Lilley is not alone in reflecting on the U.S. withdrawal after nearly 20 years of war. Many Americans are. The perspectives of Lilley and other veterans can help inform the country about the costs of entering war and the lessons to be learned from Afghanistan.
Lilley's opinions are his own and some veterans differ, just as Americans generally have different estimations about a war that improved women's rights and led in 2011 to U.S. Navy SEALS killing al Qaeda leader Osama bin Laden in Pakistan.
Biden's withdrawal has bipartisan support. A July 12-13 Reuters/Ipsos poll showed only about three in 10 Democrats and four in 10 Republicans believe the military should remain.
Lilley and other Marines who served in Afghanistan and who spoke to Reuters compared it with the conflict in Vietnam. They say both wars had no clear objective, multiple U.S. presidents in charge, and a fierce and non-uniformed enemy.
Part of Lilley's support network is Jordan Laird, 34, a former Marine scout sniper who described completing combat tours in Iraq and Afghanistan, which Laird and others called
While in Afghanistan, Lilley said he grew to understand why historians have called it the "graveyard of empires."
Britain invaded Afghanistan twice in the 19th century and suffered one of its worst military defeats there in 1842. The Soviet Union occupied Afghanistan from 1979 to 1989, leaving after 15,000 of its troops were killed and tens of thousands were wounded.
The U.S. Marine Corps referred Reuters to U.S. Central Command (CENTCOM), the military command in charge of the Afghanistan and Iraq wars, when asked about Lilley's comment.
In an email, CENTCOM had no comment about Lilley's criticisms.
A turning point in Lilley's thinking came when a Taliban prisoner told him the Taliban would wait out the United States and knew Americans would lose faith in the war, just as the Soviets did.

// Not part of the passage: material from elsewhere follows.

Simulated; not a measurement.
{"series": "Si(CH3)2(CHCH2)* → Si(CH3)2* + CH2CH*, on the clean faces of conductors", "what_changes": "the face", "about": "These values are gathered from the members' own records, and the series may have further members that aren't given here. A pair of members is compared in the methods that have both. The methods disagree on it if two put it in opposite orders, each by more than any stated margin, and it's otherwise too close to tell if one is within that margin. Signs are counted likewise. A percentage is null where the mean size is within the margin. Agreement between methods doesn't show that they're right.", "quantities": [{"quantity": "the reaction's energy, in eV", "methods_and_checks": ["Plane-wave PAW DFT. rev-vdW-DF2 made the structures and vibrations, from starts that learned potentials proposed, and r²SCAN+rVV10, optB88-vdW and RPBE are single points on those structures. optB88-vdW is close kin to rev-vdW-DF2, so their agreement shows little, and RPBE has no dispersion, so it binds large fragments too weakly. A star marks what is adsorbed. Each fragment is alone in its cell on a clean face, where a film that grows is crowded and rough. Energies are electronic, with no zero-point energy unless they say so. Against 9 binding energies of H, O and small molecules on Ru, Rh and Ir, derived from measurements, the mean absolute error was 0.33 eV (29% of the mean size) in rev-vdW-DF2, 0.49 (43%) in r²SCAN+rVV10, 0.33 (29%) in optB88-vdW and 0.29 (25%) in RPBE. In rev-vdW-DF2, all of them were too strong. RPBE's error is mostly that of NH₃ and two alkanes, which it binds too weakly or not at all. In rev-vdW-DF2, 7 differences between them of over 0.2 eV (0.61 on average) were 25% off, and 100% had the right sign. So rev-vdW-DF2 missed our pass mark (0.2 eV and 25%, with differences under 50% off and 85% right in sign). Trends between faces are barely tested. No measured case had a halogen, a precursor or a large ligand, or was on Mo or a compound."], "members": [{"member": "Cu(111)", "rev-vdW-DF2": 0.92, "r²SCAN+rVV10": 0.83, "optB88-vdW": 0.98, "RPBE": 0.88}, {"member": "θ-CuAl₂(001)", "rev-vdW-DF2": -0.24, "r²SCAN+rVV10": -0.32, "optB88-vdW": -0.24, "RPBE": -0.34}], "agreement": {"margin": 0.05, "all methods but RPBE": {"on_each_member's_sign": {"agree": 2, "disagree": 0}, "on_each_pair's_order": {"agree": 1, "disagree": 0}}, "all methods": {"on_each_member's_sign": {"agree": 2, "disagree": 0}, "on_each_pair's_order": {"agree": 1, "disagree": 0}}, "r²SCAN+rVV10 against rev-vdW-DF2": {"on_each_member's_sign": {"agree": 2, "disagree": 0}, "on_each_pair's_order": {"agree": 1, "disagree": 0}, "mean_difference": -0.085, "mean_absolute_difference_as_percent_of_the_mean_size": 14.7, "mean_absolute_difference_in_changes_between_members_as_percent_of_their_mean_size": 0.9}, "optB88-vdW against rev-vdW-DF2": {"on_each_member's_sign": {"agree": 2, "disagree": 0}, "on_each_pair's_order": {"agree": 1, "disagree": 0}, "mean_difference": 0.03, "mean_absolute_difference_as_percent_of_the_mean_size": 5.2, "mean_absolute_difference_in_changes_between_members_as_percent_of_their_mean_size": 5.2}, "RPBE against rev-vdW-DF2": {"on_each_member's_sign": {"agree": 2, "disagree": 0}, "on_each_pair's_order": {"agree": 1, "disagree": 0}, "mean_difference": -0.07, "mean_absolute_difference_as_percent_of_the_mean_size": 12.1, "mean_absolute_difference_in_changes_between_members_as_percent_of_their_mean_size": 5.2}}}, {"quantity": "the barrier, as the rise from the reactants to the highest of them, the top and the products, in eV", "methods_and_checks": ["Plane-wave PAW DFT. rev-vdW-DF2 made the structures and vibrations, from starts that learned potentials proposed, and r²SCAN+rVV10, optB88-vdW and RPBE are single points on those structures. optB88-vdW is close kin to rev-vdW-DF2, so their agreement shows little, and RPBE has no dispersion, so it binds large fragments too weakly. A star marks what is adsorbed. Each fragment is alone in its cell on a clean face, where a film that grows is crowded and rough. Energies are electronic, with no zero-point energy unless they say so. Against 15 barriers of small molecules on Ru, Rh, Ir and NiAl, derived from measurements (three are those of functionals that match molecular beams, one of them RPBE), the mean absolute error was 0.41 eV (46% of the mean size) in rev-vdW-DF2, 0.50 (55%) in r²SCAN+rVV10, 0.35 (39%) in optB88-vdW and 0.16 (18%) in RPBE. On average rev-vdW-DF2 put the 7 from the gas 0.56 eV (77%) too low, the 5 splittings on the surface 0.29 eV (31%) too low and the 3 recombinations 0.28 eV (22%) too high. In rev-vdW-DF2, 29 differences between them of over 0.2 eV (0.87 on average) were 58% off, and 86% had the right sign. So rev-vdW-DF2 missed our pass mark (0.2 eV and 25%, with differences under 50% off and 85% right in sign). RPBE met it. Trends between faces are barely tested. No measured case had a halogen, a precursor or a large ligand, or was on Mo or a silicide."], "members": [{"member": "Cu(111)", "rev-vdW-DF2": 0.93, "r²SCAN+rVV10": 0.89, "optB88-vdW": 0.98, "RPBE": 0.93}, {"member": "θ-CuAl₂(001)", "rev-vdW-DF2": 0.79, "r²SCAN+rVV10": 0.87, "optB88-vdW": 0.85, "RPBE": 0.82}], "agreement": {"margin": 0.05, "all methods but RPBE": {"on_each_member's_sign": {"agree": 2, "disagree": 0}, "on_each_pair's_order": {"agree": 0, "disagree": 0, "too_close_to_tell": 1}}, "all methods": {"on_each_member's_sign": {"agree": 2, "disagree": 0}, "on_each_pair's_order": {"agree": 0, "disagree": 0, "too_close_to_tell": 1}}, "r²SCAN+rVV10 against rev-vdW-DF2": {"on_each_member's_sign": {"agree": 2, "disagree": 0}, "on_each_pair's_order": {"agree": 0, "disagree": 0, "too_close_to_tell": 1}, "mean_difference": 0.02, "mean_absolute_difference_as_percent_of_the_mean_size": 7.0, "mean_absolute_difference_in_changes_between_members_as_percent_of_their_mean_size": 85.7}, "optB88-vdW against rev-vdW-DF2": {"on_each_member's_sign": {"agree": 2, "disagree": 0}, "on_each_pair's_order": {"agree": 1, "disagree": 0}, "mean_difference": 0.055, "mean_absolute_difference_as_percent_of_the_mean_size": 6.4, "mean_absolute_difference_in_changes_between_members_as_percent_of_their_mean_size": 7.1}, "RPBE against rev-vdW-DF2": {"on_each_member's_sign": {"agree": 2, "disagree": 0}, "on_each_pair's_order": {"agree": 1, "disagree": 0}, "mean_difference": 0.015, "mean_absolute_difference_as_percent_of_the_mean_size": 1.7, "mean_absolute_difference_in_changes_between_members_as_percent_of_their_mean_size": 21.4}}}]}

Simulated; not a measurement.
{"formula": "Rh2TaIn", "space_group": "I4/mmm", "property": "optical response and colour of a metal", "method": {"name": "r²SCAN", "program": "dft", "known_error": "In our tests on 21 metals, its reflectance near 633 nm missed the measured one by 4 percentage points in the median, but by 19 to 28 in copper, TiN and AuAl₂, and in an earlier test by 38 in VN."}, "notes": ["The spectrum is that of independent particles, without local fields or spin–orbit coupling. The free electrons' damping isn't calculated, but taken as 0.1 eV. The transitions between bands are smeared by 0.1 eV, and their lifetimes, which would smooth peaks and dips, are left out.", "A reflectance is a flat surface's at normal incidence, and the colour is that of its mirror reflection in daylight. They and ε are means over polarisations. The film is free-standing and has that mean ε, and the sunlight is AM1.5G. The sphere is far smaller than the wavelength, and a value for a range is a mean over photon energy. The dip is the lowest clear local minimum from 390 to 750 nm, and its place is only rough.", "The lowest plasmon is taken as the first energy at which ε₁ rises through zero with an ε₂ under 2, or under 5 if that zero is sharp. The strongest peak of energy loss can lie far higher. Over 8 eV ε₁ often grazes zero, so the plasmon can be many eV wide, and another zero could have counted. Its energy hasn't been tested against measurement."], "structure": {"cell": {"a": 4.162, "c": 7.373}, "sites": [["Rh", "4d", 0, 0.5, 0.25], ["Ta", "2a", 0, 0, 0], ["In", "2b", 0, 0, 0.5]], "relaxed_in": "r²SCAN", "starting_structure": "a calculated one from the Alexandria database"}, "values": {"unscreened_plasma_energy_of_free_electrons_eV": 3.0, "least_unscreened_plasma_energy_over_polarisations_eV": 2.17, "polarisation_of_plasmon_and_onset": "along c", "lowest_plasmon_eV": 15.35, "interband_onset_eV": null, "reflectance_percent": {"450 nm": 56, "550 nm": 54, "633 nm": 48, "650 nm": 48}, "permittivity_at_633_nm": {"ε1": 17, "ε2": 20}, "dip_in_reflectance": {"wavelength_nm": 660, "reflectance_percent": 48}, "interband_ε2": {"0.5 eV": 39, "0.75 eV": 27, "1 eV": 21, "1.25 eV": 21, "1.5 eV": 20, "2 eV": 20, "3 eV": 19, "5 eV": 11}, "colour_CIELAB": {"L*": 78, "a*": -3, "b*": -2, "C*": 3}, "sunlight_absorbed_by_an_opaque_piece_percent": 48, "daylight_through_a_10_nm_film_percent": 17, "width_of_hyperbolic_range_eV": 0.0, "absorption_of_a_small_sphere_in_water_um2_per_um3": {"400 to 700 nm": 8.7, "700 to 1350 nm": 4.2}, "mean_interband_ε2_from_800_to_2500_nm": 24}, "ground_state": {"method": "r²SCAN", "program": "dft", "energy_above_hull_meV_per_atom": 0, "magnetic_order": "none"}, "notes_on_the_results": {"notes": ["The free electrons' plasma energy is 3.00 eV (2.2 across c and 4.2 along c). The plasmon is given for light polarised along c, where the crystal conducts best. That polarisation's ε₁ first rises through zero at 1.01 eV, but with an ε₂ of 20 that is too damped to count as a plasmon. The lowest zero that is sharp, or has little loss, is the plasmon at 15.35 eV.", "Up to 8 eV, the mean ε₂ of the transitions between bands has a local peak of 27 at 2.6 eV. For light polarised along c, the ε₂ of the transitions between bands is already over 1 at 0.3 eV, the lowest energy that is looked at, so no onset is given. A clear window, in which it stays under 1 just above the plasmon, is looked for only where the plasmon lies under 5 eV.", "At 633 nm, depending on the polarisation, it reflects 51% across c and 44% along c, a contrast of 7 points.", "The absorption of a small sphere of it in water has no strong, clear peak between 0.5 and 5 eV, but rises to 47 μm² per μm³ by 5 eV. The sphere's plasmon needs ε₁ near −3.5 and a small ε₂.", "From 0.3 eV, the lowest energy that is looked at, to 1.01 eV, ε₁ is negative for one polarisation and positive for another, and that is the widest of several such stretches. But to count as hyperbolic it has to be larger in size than ε₂ in both, and no such range is 0.05 eV wide. Within that stretch it comes nearest at 0.79 eV, where ε is 17 + 27i across c and −18 + 28i along c."]}, "run_times": {"this_property": ["r²SCAN single point with independent-particle optics (4 atoms, 972 k-points, 486-point k-mesh for the optics, 66 bands, k·p interpolation between the k-points): 22 s on 4 vCPUs (AMD EPYC)."]}}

"That was 2009. Here we are in 2021, and he was right," Lilley said. "Why did we lose guys? Why?"
Back from the battlefield, Lilley, physically fit and heavily tattooed, said he could not even look at the U.S. flag for several years because he felt so angry that his country had sent him and his colleagues to an unwinnable war. He says he has seen several mental health counselors, but his greatest support network is fellow veterans.
Lilley is vice president of the veteran-operated Reel Warrior Foundation, which gives veterans a chance to break from the struggles of re-adapting to civilian life by taking them on fishing trips.
He said he is disappointed that the United States does not seem to have learned lessons from Vietnam, where 58,000 American troops were killed in a war that failed to stop Communist North Vietnam taking over the entire Vietnamese peninsula.
"We should avoid war at all costs," Lilley said. "Don't rush into the racket of war, into the machine of making money, contracts. A lot of people made a lot of money off of this."
He said it took him years to let go of his anger.
"I mean I knew what I was getting into, I mean I grew up on Rambo. I wanted to honor my family in the sense my grandfather fought in War World Two, I wanted to go down that same route and do the selfless thing, but it turns into reality quickly."